Passage Start Marker

If you could spy into this home, you hear mom’s constant scolding about how her daughter washes her face, puts on a blouse that does not match and talks too loudly during breakfast. She even criticizes the quality of the child’s kiss as she leaves for school. “Is that any way to give your mother a kiss?” Her daughter, still trying to measure up, comes back and tries again. “I’m sorry, Mom. I love you.” I know you do,” answers Mom. “I love you too. Now hold your shoulders back when you walk. People will think you don’t have any pride!” She humiliates her daughter in front of her friends with reprimands: “Now look at your friends when they talk to you. You’ll never have any friends if you act like that!”
I once heard her yell out the front door to her daughter who was playing with her friends: “Your computer disks are all over the floor! Those disks are expensive! Maybe if you had to pay for them you’d be a little more careful!” She then marched the humiliated child into the house. Mom describes this approach as guidance. But professionals have different terms for it—attacking, nagging, humiliation, fault-finding, ridicule, rejection, and criticism. Regardless of the terms used to describe this style of parenting, the results are the same. They are deadly. They don’t show up for years. Over time, these children become less and less confident. Their spirits slowly erode away. They even become their own best critics.

Passage End Marker

Exercise aim:
According to the passage about a mother's constant scolding, what word does Mom use to describe her approach?

Provided data Start Marker

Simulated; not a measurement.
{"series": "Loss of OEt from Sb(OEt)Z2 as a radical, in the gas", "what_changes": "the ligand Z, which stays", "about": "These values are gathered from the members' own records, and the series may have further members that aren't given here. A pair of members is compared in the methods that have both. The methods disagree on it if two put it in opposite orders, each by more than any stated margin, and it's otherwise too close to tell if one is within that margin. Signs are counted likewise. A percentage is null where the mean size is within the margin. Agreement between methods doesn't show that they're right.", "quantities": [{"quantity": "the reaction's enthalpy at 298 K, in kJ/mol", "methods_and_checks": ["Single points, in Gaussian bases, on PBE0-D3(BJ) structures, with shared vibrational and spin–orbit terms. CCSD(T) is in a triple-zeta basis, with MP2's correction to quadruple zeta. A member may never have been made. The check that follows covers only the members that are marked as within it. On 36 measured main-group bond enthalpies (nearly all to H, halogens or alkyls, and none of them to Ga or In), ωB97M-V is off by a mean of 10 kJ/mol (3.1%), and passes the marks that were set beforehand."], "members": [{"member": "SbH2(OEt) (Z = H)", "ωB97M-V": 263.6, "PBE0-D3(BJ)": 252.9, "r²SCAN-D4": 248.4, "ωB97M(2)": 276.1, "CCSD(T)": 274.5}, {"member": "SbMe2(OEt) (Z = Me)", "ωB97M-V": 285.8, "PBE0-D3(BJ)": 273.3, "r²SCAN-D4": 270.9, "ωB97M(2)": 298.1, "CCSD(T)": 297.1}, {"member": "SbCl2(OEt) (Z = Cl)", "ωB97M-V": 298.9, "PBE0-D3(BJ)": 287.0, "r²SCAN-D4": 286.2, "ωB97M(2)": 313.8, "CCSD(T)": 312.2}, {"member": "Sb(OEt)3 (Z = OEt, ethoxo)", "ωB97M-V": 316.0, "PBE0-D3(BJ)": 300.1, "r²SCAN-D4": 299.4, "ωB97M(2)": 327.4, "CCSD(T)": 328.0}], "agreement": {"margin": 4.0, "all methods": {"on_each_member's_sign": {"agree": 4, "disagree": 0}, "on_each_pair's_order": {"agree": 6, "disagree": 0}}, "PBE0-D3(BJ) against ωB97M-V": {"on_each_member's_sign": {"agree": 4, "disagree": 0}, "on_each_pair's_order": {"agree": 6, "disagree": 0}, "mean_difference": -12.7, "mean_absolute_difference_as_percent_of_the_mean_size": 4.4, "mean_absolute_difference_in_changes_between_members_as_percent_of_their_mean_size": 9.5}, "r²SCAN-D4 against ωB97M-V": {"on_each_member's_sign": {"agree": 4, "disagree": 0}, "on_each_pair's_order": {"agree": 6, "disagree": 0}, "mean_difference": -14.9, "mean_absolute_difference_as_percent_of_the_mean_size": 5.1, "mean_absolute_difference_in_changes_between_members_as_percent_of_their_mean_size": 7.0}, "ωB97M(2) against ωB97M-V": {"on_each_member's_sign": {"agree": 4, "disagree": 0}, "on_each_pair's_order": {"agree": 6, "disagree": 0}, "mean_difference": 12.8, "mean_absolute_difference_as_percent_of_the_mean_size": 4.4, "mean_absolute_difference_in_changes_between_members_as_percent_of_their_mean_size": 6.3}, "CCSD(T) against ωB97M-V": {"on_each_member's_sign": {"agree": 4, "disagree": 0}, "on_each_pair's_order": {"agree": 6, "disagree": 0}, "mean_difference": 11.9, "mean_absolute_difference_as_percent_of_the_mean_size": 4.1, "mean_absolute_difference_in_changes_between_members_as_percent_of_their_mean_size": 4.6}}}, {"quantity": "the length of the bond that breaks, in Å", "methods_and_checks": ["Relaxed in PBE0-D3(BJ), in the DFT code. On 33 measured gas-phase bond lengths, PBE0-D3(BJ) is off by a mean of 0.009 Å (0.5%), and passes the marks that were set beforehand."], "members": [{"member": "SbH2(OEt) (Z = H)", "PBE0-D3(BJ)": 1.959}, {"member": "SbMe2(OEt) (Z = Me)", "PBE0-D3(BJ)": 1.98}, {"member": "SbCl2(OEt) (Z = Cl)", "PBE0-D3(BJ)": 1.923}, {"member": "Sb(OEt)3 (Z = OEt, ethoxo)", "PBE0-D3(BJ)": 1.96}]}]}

Provided data End Marker

Answer section:
Guidance.